With the rapid pace of change in both the public and private sectors, and the diminishing opportunities for the creation of significant benefits from limited resources, organisations are compelled to depend on technology to achieve meaningful changes in performance. And gaining those changes depends in turn on the effective governance of the technology systems, services and solutions to which companies and government departments look for performance gains.
This is the opinion of Ismail Mamoojee, partner & public sector industry leader at Ernst & Young South Africa, who believes that with the South African government facing pressure on several fronts, effective governance of its technology investments is critical.
“Government is dealing with financial pressures, increasing expectations for performance and delivery of services and the requirement for the transparent and fruitful expenditure of taxpayer’s money. These situations all depend on technology as the primary enabler for change – the very essence of transformational government,” he says.
Transformational government, explains Mamoojee, is more than racial equality. It is a commitment by government to extend services to citizens previously denied even basic infrastructures, while also ensuring that the quality of delivery is of an acceptable standard. This commitment places enormous demands on limited capacity – demands that can only be realistically met if available tools such as technology, are put to their most effective use.
He points out that the South African government is embarking upon some of the biggest and most complex technology-enabled change programmes ever seen, even globally. “Few parallels can be found regarding such transformation government programmes – yet government must succeed to deliver step change improvements in the public sector.
Programmes include improvements to the social grant system, the introduction of the transversal integrated financial management system, as well as attention to the systems necessary for the management of the home affairs and judicial environments.
There are complex considerations associated with the large scale investment in and deployment of technology systems, he notes.
“Capability and capacity to deliver these programmes will need to be drawn from within the public and private sectors, sophisticated commercial arrangements with mutual incentives for success will have to be established and keeping stakeholder commitment will be effort-intensive and complex. Managing the delivery of these technology solutions will also demand the very best of expertise."
This is a formidable challenge, he says. “The response by government IT must be multi-faceted – and IT governance must become a core competence in order to make transformational government a reality."
However, he notes that IT governance is sometimes viewed as synonymous with onerous processes, endless committees and bureaucracy. This is not necessary. “Guided by a few simple principles, not procedures, IT governance can ensure successful outcomes from technology investments, systems and processes."
Effective IT governance, explains Mamoojee, starts with the practical alignment of business aspirations with technology potential.
“It is then sustained through strength in joint business and IT leadership. Successful transformation depends on a shared vision of future outcomes, and this is particularly the case when cross-cutting collaboration, such as that required by transformational government, is necessary."
Achieving the target outcomes of transformational government will require sophistication in establishing and managing commercial agreements, continues Mamoojee.

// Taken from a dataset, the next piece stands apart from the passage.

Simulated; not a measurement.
{"series": "Quadrupole couplings: oxygen vacancies in amorphous In–Ga–Zn oxides with Ga:Zn = 1:1", "what_changes": "In's share of the cations, and the rate of cooling where the members' names differ in it", "about": "These values are gathered from the members' own records, and the series may have further members that aren't given here. A pair of members is compared in the methods that have both. The methods disagree on it if two put it in opposite orders, each by more than any stated margin, and it's otherwise too close to tell if one is within that margin. Signs are counted likewise. A percentage is null where the mean size is within the margin. Agreement between methods doesn't show that they're right.", "quantities": [{"quantity": "the mean over a film of the size of ¹⁷O's C_Q at the most changed O within 4 Å at charge +2, in MHz", "methods_and_checks": ["Plane-wave PAW DFT in VASP 6.6.1, with the potentials In_d, Ga_d_GW, Zn, O and H, at 450 eV, in a periodic amorphous cell of about 72 metal atoms, made self-consistent at the one k-point (¼, ¼, ¼). Each run begins with a rough one in PBEsol, which in a charged cell gives a BRMIX warning, as it starts from neutral atoms. Every run is a single point at a structure that r²SCAN relaxed in our DFT code, in a cell that a learned potential had quenched. A defect's structure is a minimum from a search about one site. It needn't be the lowest there, nor its charge the stable one. The cell has one defect for about 100 O, and a uniform background cancels any charge. Its O are matched to the perfect film's by the least movement, which also names any vacant site, and a distance from the defect is from the nearest of that site and its H. r²SCAN and LAK are meta-GGAs, and HSE06 is a screened hybrid. A quadrupole coupling, as NMR sees it, is C_Q = eQV_zz/h, where V_zz is the largest principal value in size of the electric field gradient at the nucleus, with the atoms at rest and no spin. η is that tensor's asymmetry, from 0 to 1, and near 1 the sign of C_Q means little. Q is 2.85783 for ²H, −25.58 for ¹⁷O, 772 for ¹¹⁵In, 107 for ⁷¹Ga and 122 for ⁶⁷Zn, in mb (Pyykkö, Mol. Phys. 116, 1328, 2018), the last good to 8%. The cores are frozen, so their polarisation is left out. The atoms described are any H, any hydroxyl's O, the nearest metal to any H on metal and, where electrons are trapped, the nearby metal or pair of metals whose spheres gain most s electrons in r²SCAN. Beside an H, those must also match the metals that hold the electrons in our DFT code. In a few per cent of traps, the second metal so chosen holds little of them. If that leaves no O or no metal, the most changed one is added, which is that within 4 Å whose 1s level the defect moves most, up or down. In, Ga and Zn count as bonded to O within 2.65, 2.35 and 2.5 Å, and to H within 2.45, 2.2 and 2.25, and H to O within 1.3. Against PySCF's r²SCAN with all electrons in 11 small molecules, the gradients at In, Ga and Zn were on average 10 to 12% too small with the usual potentials, and 2 to 4% with semicore ones, which free the next s and p shells. With either they were about 4% too small at O, and 3% too large at H. In four cells of amorphous InGaZnO₄, semicore potentials raised In's by 10%, Ga's by 9% and Zn's by 4%. No value here is corrected for that. In five defects' cells with the usual potentials, a cutoff of 600 eV or four k-points moved an element's in r²SCAN by under 1% on average. No larger cell was tried, and no second code has repeated a film. Against seven measured couplings of Zn, Ga and O in crystalline oxides and hydroxides, r²SCAN's median miss was 20%, which misses our bar of 15%, LAK's 20% and HSE06's 18%. r²SCAN's were 20 to 26% too small at three Ga, 43% at the one Zn, and up to 17% too large at three O. With semicore potentials, which we tried afterwards, its median miss was 18%. We found none at In or H, or in a film. Sites with no such form, which can be most of them, give no value. Two sites that lead to one form count once, and a quantity is over those that have it in all its methods. The methods share their atoms, so they can agree on a difference that is only the sample's scatter."], "members": [{"member": "In:Ga:Zn = 0:1:1, cooled at 10 K/ps", "note": "Over 8 values, with a standard error of about 0.66. In 4, the form leaves a lasting rearrangement of the film.", "r²SCAN": 4.75, "LAK": 4.49, "HSE06": 4.89}, {"member": "In:Ga:Zn = 1:1:1, cooled at 10 K/ps", "note": "Over 64 values, with a standard error of about 0.17. In 19, the form leaves a lasting rearrangement of the film.", "r²SCAN": 3.69, "LAK": 3.48, "HSE06": 3.84}, {"member": "In:Ga:Zn = 2:1:1, cooled at 10 K/ps", "note": "Over 26 values, with a standard error of about 0.28. In 1, the form relaxes to another structure in HSE06. In 12, the form leaves a lasting rearrangement of the film.", "r²SCAN": 3.63, "LAK": 3.42, "HSE06": 3.77}, {"member": "In:Ga:Zn = 3:1:1, cooled at 10 K/ps", "note": "Over 16 values, with a standard error of about 0.40. In 6, the form leaves a lasting rearrangement of the film. In 1, the form relaxes to another structure in HSE06.", "r²SCAN": 3.92, "LAK": 3.67, "HSE06": 4.09}, {"member": "In:Ga:Zn = 4:1:1, cooled at 10 K/ps", "note": "Over 16 values, with a standard error of about 0.32. In 8, the form leaves a lasting rearrangement of the film.", "r²SCAN": 4.09, "LAK": 3.84, "HSE06": 4.28}, {"member": "In:Ga:Zn = 10:1:1, cooled at 30 K/ps", "note": "Over 16 values,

“True partnering with third parties will be necessary to provide the necessary capacity and capabilities. Success in complex, large scale programmes which will underpin transformational government will demand commercial maturity between government and key suppliers. This will mean genuine risk and gain share, mutual incentivisation and commercial agreements that reward achievement of outcomes – and not merely outputs."
He advises that excellence in established practices of programme management and governance are expected, though even established IT governance models should be adapted to suit the cross organisational and multi-supplier challenges of delivering transformational government.